He's a nuisance, of course. But to see only that side of him is to think, as the shepherd boy piped, 'as though' you will 'never grow old.' Does he never appeal to you with any more human significance, a significance tearful and uncomfortably symbolic? Or are you so entirely that tailor's fraction of manhood, the _fin de siecle_ type, that your ninth part does not include a heart and the lachrymal gland?

You suspect him at once as you squeeze past his legs to your stall, for he cannot quite conceal the hissing twinge of gout; and you are hardly seated ere you are quite sure that a long night of living for others is before you.

'You hardly would think it, perhaps,' he begins, 'but I saw Charles Young play the part--yes, in 1824.'

If you are young and innocent, you think--'What an interesting old gentleman!' and you have vague ideas of pumping him for reminiscences to turn into copy. Poor boy, you soon find that there is no need of pumping on your part. He is entirely self-acting, and the wells of his autobiography are as deep as the foundations of the world.

If you are more experienced, you make a quick frantic effort to escape; you try to nip the bud of his talk with a frosty 'Indeed!' and edge away, calling upon your programme to cover you. You never so much as turn the sixteenth part of an eye in his direction, for even as the oyster-man, should the poor mollusc heave the faintest sigh, is inside with his knife in the twinkling of a star; even as a beetle has but to think of moving its tiniest leg for the bird to swoop upon him,--even so will the least muscular interest in your neighbour give you bound hand and foot into his power.

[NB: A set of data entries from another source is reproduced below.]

1. In$_{0.875}$Ga$_{0.125}$As$_{0.5625}$P$_{0.4375}$/AlP$_{0.375}$As$_{0.625}$ heterojunction (substrate: AlAs$_{0.6875}$Sb$_{0.3125}$(001)): ML-HSE06 + SOC (remark: this method failed a lab check) valence-band edge of In$_{0.875}$Ga$_{0.125}$As$_{0.5625}$P$_{0.4375}$ above that of AlAs$_{0.625}$P$_{0.375}$ 0.43 eV
2. Mg0.125Zn0.875O/In0.125Al0.5Ga0.375N on GaN(10−10): ML-HSE06 + SOC (remark: this method failed a lab check) valence-band edge of Mg$_{0.125}$Zn$_{0.875}$O above that of In$_{0.125}$Al$_{0.5}$Ga$_{0.375}$N 0.16 eV
3. In$_{0.375}$Al$_{0.125}$Ga$_{0.5}$P/Al$_{0.9375}$Ga$_{0.0625}$As$_{0.625}$Sb$_{0.375}$ heterojunction (substrate: AlP(001)): ML-HSE06 + SOC (remark: this method failed a lab check) valence-band edge of In$_{0.375}$Al$_{0.125}$Ga$_{0.5}$P above that of Al$_{0.9375}$Ga$_{0.0625}$As$_{0.625}$Sb$_{0.375}$ -0.79 eV
4. Al$_{0.6875}$In$_{0.3125}$As/germanium heterojunction (substrate: GaAs(001)): ML-HSE06 + SOC (remark: this method failed a lab check) valence-band edge of In$_{0.3125}$Al$_{0.6875}$As above that of Ge -0.85 eV
5. GaAs0.875P0.125/Si0.625Ge0.375 on Si0.5Ge0.5(110): ML-HSE06 + SOC (remark: this method failed a lab check) valence-band edge of GaAs$_{0.875}$P$_{0.125}$ above that of Si$_{0.625}$Ge$_{0.375}$ -0.02 eV
6. In0.125Ga0.875As/In0.3125Al0.6875As0.125P0.875 on Si0.5Ge0.5(110): ML-HSE06 + SOC (remark: this method failed a lab check) valence-band edge of In$_{0.125}$Ga$_{0.875}$As above that of In$_{0.3125}$Al$_{0.6875}$As$_{0.125}$P$_{0.875}$ 0.88 eV
7. In$_{0.1875}$Al$_{0.0625}$Ga$_{0.75}$As/Mg$_{0.9375}$Hg$_{0.0625}$S heterojunction (substrate: GaAs(001)): ML-HSE06 + SOC (remark: this method failed a lab check) valence-band edge of In$_{0.1875}$Al$_{0.0625}$Ga$_{0.75}$As above that of Hg$_{0.0625}$Mg$_{0.9375}$S 2.29 eV
8. Zn$_{0.875}$Cd$_{0.125}$O/gallium nitride heterojunction (substrate: GaN(0001)): ML-HSE06 + SOC (remark: this method failed a lab check) valence-band edge of Cd$_{0.125}$Zn$_{0.875}$O above that of GaN 0.18 eV
9. In0.625Al0.375As0.75P0.25/In0.4375Al0.5625As on AlAs0.3125Sb0.6875(001): ML-HSE06 + SOC (remark: this method failed a lab check) valence-band edge of In$_{0.625}$Al$_{0.375}$As$_{0.75}$P$_{0.25}$ above that of In$_{0.4375}$Al$_{0.5625}$As 0.00 eV
10. In$_{0.375}$Al$_{0.4375}$Ga$_{0.1875}$As/Ga$_{0.6875}$In$_{0.3125}$As heterojunction (substrate: In$_{0.3125}$Ga$_{0.6875}$As(001)): ML-HSE06 + SOC (remark: this method failed a lab check) valence-band edge of In$_{0.375}$Al$_{0.4375}$Ga$_{0.1875}$As above that of In$_{0.3125}$Ga$_{0.6875}$As -0.23 eV
11. In$_{0.8125}$Ga$_{0.1875}$As$_{0.375}$P$_{0.625}$/Hg$_{0.25}$Mg$_{0.75}$S$_{0.9375}$Te$_{0.0625}$ heterojunction (substrate: InP(001)): ML-HSE06 + SOC (remark: this method failed a lab check) valence-band edge of In$_{0.8125}$Ga$_{0.1875}$As$_{0.375}$P$_{0.625}$ above that of Hg$_{0.25}$Mg$_{0.75}$S$_{0.9375}$Te$_{0.0625}$ 1.00 eV
12. In$_{0.9375}$Ga$_{0.0625}$As$_{0.9375}$Sb$_{0.0625}$/In$_{0.625}$Al$_{0.25}$Ga$_{0.125}$As$_{0.75}$Sb$_{0.25}$ heterojunction (substrate: AlP$_{0.25}$Sb$_{0.75}$(001)): ML-HSE06 + SOC (remark: this method failed a lab check) valence-band edge of In$_{0.9375}$Ga$_{0.0625}$As$_{0.9375}$Sb$_{0.0625}$ above that of In$_{0.625}$Al$_{0.25}$Ga$_{0.125}$As$_{0.75}$Sb$_{0.25}$ -0.02 eV
13. In$_{0.125}$Al$_{0.75}$Ga$_{0.125}$As/Al$_{0.5625}$Ga$_{0.4375}$As$_{0.1875}$P$_{0.8125}$ heterojunction (substrate: GaAs(001)): ML-HSE06 + SOC (remark: this method failed a lab check) valence-band edge of In$_{0.125}$Al$_{0.75}$Ga$_{0.125}$As above that of Al$_{0.5625}$Ga$_{0.4375}$As$_{0.1875}$P$_{0.8125}$ 0.20 eV
14. Zn0.375Mg0.625S0.4375Te0.5625/GaAs0.0625Sb0.9375 on GaAs(001): ML-HSE06 + SOC (remark: this method failed a lab check) valence-band edge of Zn$_{0.375}$Mg$_{0.625}$S$_{0.4375}$Te$_{0.5625}$ above that of GaAs$_{0.0625}$Sb$_{0.9375}$ -1.57 eV
15. In0.8125Al0.1875As/In0.25Al0.75As on In0.17Ga0.83As(110): ML-HSE06 + SOC (remark: this method failed a lab check) valence-band edge of In$_{0.8125}$Al$_{0.1875}$As above that of In$_{0.25}$Al$_{0.75}$As 0.53 eV
16. Al0.625Ga0.375As0.5Sb0.5/In0.5Ga0.5As on In0.375Al0.625As(001): ML-HSE06 + SOC (remark: this method failed a lab check) valence-band edge of Al$_{0.625}$Ga$_{0.375}$As$_{0.5}$Sb$_{0.5}$ above that of In$_{0.5}$Ga$_{0.5}$As 0.15 eV
17. Al$_{0.6875}$In$_{0.3125}$As/ZnTe$_{0.5625}$Se$_{0.4375}$ heterojunction (substrate: InP(001)): ML-HSE06 + SOC (remark: this method failed a lab check) valence-band edge of In$_{0.3125}$Al$_{0.6875}$As above that of ZnSe$_{0.4375}$Te$_{0.5625}$ 0.03 eV
18. gallium arsenide/In$_{0.1875}$Al$_{0.3125}$Ga$_{0.5}$As heterojunction (substrate: In$_{0.0625}$Ga$_{0.9375}$P(001)): ML-HSE06 + SOC (remark: this method failed a lab check) valence-band edge of GaAs above that of In$_{0.1875}$Al$_{0.3125}$Ga$_{0.5}$As 0.10 eV
19. In$_{0.3125}$Ga$_{0.6875}$As$_{0.875}$P$_{0.125}$/aluminum arsenide heterojunction (substrate: GaSb(110)): ML-HSE06 + SOC (remark: this method failed a lab check) valence-band edge of In$_{0.3125}$Ga$_{0.6875}$As$_{0.875}$P$_{0.125}$ above that of AlAs 0.40 eV
20. indium phosphide/In$_{0.75}$Ga$_{0.25}$As$_{0.875}$P$_{0.125}$ heterojunction (substrate: GaSb(001)): ML-HSE06 + SOC (remark: this method failed a lab check) valence-band edge of InP above that of In$_{0.75}$Ga$_{0.25}$As$_{0.875}$P$_{0.125}$ -0.30 eV
21. Al$_{0.625}$Ga$_{0.375}$As$_{0.8125}$P$_{0.1875}$/In$_{0.125}$Al$_{0.6875}$Ga$_{0.1875}$As$_{0.375}$P$_{0.625}$ heterojunction (substrate: GaAs(001)): ML-HSE06 + SOC (remark: this method failed a lab check) valence-band edge of Al$_{0.625}$Ga$_{0.375}$As$_{0.8125}$P$_{0.1875}$ above that of In$_{0.125}$Al$_{0.6875}$Ga$_{0.1875}$As$_{0.375}$P$_{0.625}$ 0.20 eV
22. Zn0.3125Cd0.6875Se/Ge on GaP(001): ML-HSE06 + SOC (remark: this method failed a lab check) valence-band edge of Zn$_{0.3125}$Cd$_{0.6875}$Se above that of Ge -1.28 eV
23. Sn$_{0.21875}$Pt$_{0.78125}$/Sn$_{0.0625}$Si$_{0.9375}$ heterojunction (substrate: Si$_{0.5}$Ge$_{0.5}$(110)): ML-HSE06 + SOC (remark: this method failed a lab check) valence-band edge of Pt$_{0.78125}$Sn$_{0.21875}$ above that of Si$_{0.9375}$Sn$_{0.0625}$ 0.11 eV
24. AlSb$_{0.5}$As$_{0.5}$/Al$_{0.9375}$Ga$_{0.0625}$As$_{0.875}$Sb$_{0.125}$ heterojunction (substrate: Zn$_{0.52}$Cd$_{0.48}$Se(001)): ML-HSE06 + SOC (remark: this method failed a lab check) valence-band edge of AlAs$_{0.5}$Sb$_{0.5}$ above that of Al$_{0.9375}$Ga$_{0.0625}$As$_{0.875}$Sb$_{0.125}$ 0.28 eV
25. Cd0.3125Mg0.6875S/MgS on Hg0.5625Zn0.4375S(110): ML-HSE06 + SOC (remark: this method failed a lab check) valence-band edge of Cd$_{0.3125}$Mg$_{0.6875}$S above that of MgS 0.35 eV
26. ZnSe$_{0.5625}$S$_{0.4375}$/Zn$_{0.1875}$Mg$_{0.8125}$S$_{0.3125}$Se$_{0.6875}$ heterojunction (substrate: GaAs(110)): ML-HSE06 + SOC (remark: this method failed a lab check) valence-band edge of ZnS$_{0.4375}$Se$_{0.5625}$ above that of Zn$_{0.1875}$Mg$_{0.8125}$S$_{0.3125}$Se$_{0.6875}$ 0.56 eV
27. Al$_{0.375}$Ga$_{0.625}$As$_{0.1875}$Sb$_{0.8125}$/gallium antimonide heterojunction (substrate: In$_{0.25}$Al$_{0.75}$Sb(001)): ML-HSE06 + SOC (remark: this method failed a lab check) valence-band edge of Al$_{0.375}$Ga$_{0.625}$As$_{0.1875}$Sb$_{0.8125}$ above that of GaSb -0.18 eV
28. germanium/AlSb$_{0.75}$As$_{0.25}$ heterojunction (substrate: In$_{0.25}$Al$_{0.75}$Sb(001)): ML-HSE06 + SOC (remark: this method failed a lab check) valence-band edge of Ge above that of AlAs$_{0.25}$Sb$_{0.75}$ 0.74 eV
29. indium phosphide/GaP$_{0.4375}$As$_{0.5625}$ heterojunction (substrate: InP(001)): ML-HSE06 + SOC (remark: this method failed a lab check) valence-band edge of InP above that of GaAs$_{0.5625}$P$_{0.4375}$ -0.51 eV
30. In0.75Al0.25As/AlSb on GaAs(001): ML-HSE06 + SOC (remark: this method failed a lab check) valence-band edge of In$_{0.75}$Al$_{0.25}$As above that of AlSb -0.61 eV
31. germanium/Mg$_{0.9375}$Hg$_{0.0625}$S heterojunction (substrate: GaAs(110)): ML-HSE06 + SOC (remark: this method failed a lab check) valence-band edge of Ge above that of Hg$_{0.0625}$Mg$_{0.9375}$S 2.54 eV
32. In0.875Al0.125P0.625Sb0.375/In0.5Al0.5As0.1875Sb0.8125 on InAs(001): ML-HSE06 + SOC (remark: this method failed a lab check) valence-band edge of In$_{0.875}$Al$_{0.125}$P$_{0.625}$Sb$_{0.375}$ above that of In$_{0.5}$Al$_{0.5}$As$_{0.1875}$Sb$_{0.8125}$ -0.31 eV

But really and truly escape is hopeless. You are beyond the reach of any salvage agency whatsoever. Better make up your mind to be absolutely rude or absolutely kind: and the man who can find in his heart to be the former must have meeting eyebrows, and will sooner or later be found canonised in wax at Madame Tussaud's. To be the latter, however, is by no means easy. It is one of the most poignant forms of self-sacrifice attained by the race. In that, at least, you have some wintry consolation; and the imaginative vignette of yourself wearing the martyr's crown is a pretty piece of sacred art.

If you wished to make a bag of old playgoers, or meditated a sort of Bartholomew's Eve, a revival of _Hamlet_ would, of course, be the occasion you would select for your purpose: for the old playgoer, so to speak, collects Hamlets. At a first night of _Hamlet_ every sixth stall-holder is a Dr. Doran up to date, his mind a portfolio of old prints.

That is why a perambulation of the stalls is as perilous as to pick one's way through hot ploughshares. You can hardly hope always to pass through unscathed. You are as sure some night to find yourself seated beside him, as you will some day be called to serve on the jury. And then--


'O limed soul, that, struggling to be free,
Art more engaged!'


However, 'sudden the worst turns best to the brave,' and 'there is much music' in this old fellow if only you have the humanity to listen.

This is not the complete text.